During the second half, the flagship carrier grew overall available-seat-kilometers, or ASK, by 8.5%, led by 11.3% on the international front. Demand, on the other hand, trailed supply by only 70 basis points. During the first two months of 2019, we see the carrier holding back its ASK deployment, lending itself to improved load factor on the passenger side. Air China and its peers have benefited from close ties with the government and each other, which should enable them, collectively, to keep overall capacity growth rates in line with demand over the long-term. We therefore expect to see a stable load factor for Air China over the next five years.
On the flip side, the average fare paid will start to decline. Beijing, Air China’s main hub, is set to open a second airport in late 2019. The plan is for Air China to remain in the old Beijing Capital Airport, while all of China Eastern and China Southern’s operations move to the new Beijing Daxing Airport. This will not be a market-driven move because one of the government’s main goals is to ensure the new airport gets used. With authorities offering various incentives to airlines that move ahead of schedule, we expect Air China’s rivals to offer big discounts to attract passengers flying in and out of the new airport. While this might be positive for travellers, the same cannot be said about Air China’s shareholders. Taking into account our oil price forecast of a total 15% drop in Brent over the next five years, we now expect Air China’s yield to decline by a total of 980 basis points over the next five years, in line with the carrier’s historical performance.

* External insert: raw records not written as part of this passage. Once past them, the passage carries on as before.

compound	space group	system	theory	remark	result
Hf3Ni4Bi4	I-42m	substitutional C on the Bi site (C_Bi), in the growth that favours it most	ML-r²SCAN with HSE06 band edges	further charges may be stable	formation energy with the Fermi level at midgap 5.81 eV
cadmium germanium arsenide	I-42d	interstitial Se atom (Se_i)	an ML model of the study of a defect (r²SCAN, against HSE06's band edges)	further charges may be stable	formation energy of the defect with the Fermi level at mid-gap, under growth conditions that favour it 2.48 eV
ordered CdTe0.25Se0.75	Pmm2	substitutional Ge on the Te site (Ge_Te)	an ML model of the study of a defect (r²SCAN+rVV10, against HSE06's band edges, with one trapped carrier's self-interaction removed)	further charges may be stable	formation energy of the defect with the Fermi level at mid-gap, under growth conditions that favour it 2.05 eV
CoGeTe	Pbca	substitutional Al on the Te site (Al_Te), in the growth that favours it most	ML-r²SCAN with HSE06 band edges	further charges may be stable	formation energy with the Fermi level at midgap 1.36 eV
sinoite (disilicon dinitride oxide)	-	interstitial H atom (H_i)	an ML model of the study of a defect (r²SCAN, against HSE06's band edges)	further charges may be stable	formation energy of the defect with the Fermi level at mid-gap, under growth conditions that favour it 2.11 eV
ZnSiAsP	I212121	O on As's site, in the growth that favours it most	ML-r²SCAN with HSE06 band edges	further charges may be stable	formation energy with the Fermi level at midgap 2.24 eV
La3BiSe3	R3c	interstitial H atom (H_i)	an ML model of the study of a defect (r²SCAN+rVV10, against HSE06's band edges)	further charges may be stable	formation energy of the defect with the Fermi level at mid-gap, under growth conditions that favour it 1.14 eV
NbSe2Cl2	P-1	substitutional W on the Nb site (W_Nb)	an ML model of the study of a defect (r²SCAN+rVV10, against HSE06's band edges)	further charges may be stable	formation energy of the defect with the Fermi level at mid-gap, under growth conditions that favour it 1.08 eV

Further, with more airports being built in China’s tier-two cities, Beijing’s position as an international transfer hub will also diminish. At the end of 2018, as many as 21 airports in tier-two Chines cities operated international flights, up from only three airports in 2009. Coupled with the rise of domestic low-cost-carriers like Spring Airlines and loosening of the regulations in the overall aviation industry, we believe legacy carriers will find it difficult to control as many slots in the new airports, as they did in tier-one hubs. We therefore believe that legacy carriers', such as Air China, longer-term capacity expansion will be below that of the market.
When it comes to the issue of the grounding of 737 MAX aircraft, we think it will take about two months for Boeing to repair the MCAS software, certify the aircraft, and train pilots. At the end of 2018, 747 MAX 8 aircraft made up 3% of the group’s current fleet and almost half of its 2019 deliveries. While Air China can slow their planned 17 aircraft retirements to fill some of the void left by delays in 32 MAX 8 deliveries, it is nowhere close to offsetting the adverse effects completely. Therefore, we now see Air China expanding its capacity by merely 8.4% in 2019, lagging management’s 10% guidance.
Lastly, the company’s results have been helped by a turnaround at Cathay Pacific, a Hong Kong-based carrier in which Air China holds a 30% stake. While the market reacted positively to Cathay’s 2018 full-year results announcement, probably because of higher-than-expected supply growth guidance for 2019, we do not believe new supply will be matched by demand in the near term. We have a fair value estimate of HKD 12.20 for Cathay Pacific, and Air China’s 30% stake in Cathay translates into about 11% of the firm’s intrinsic value.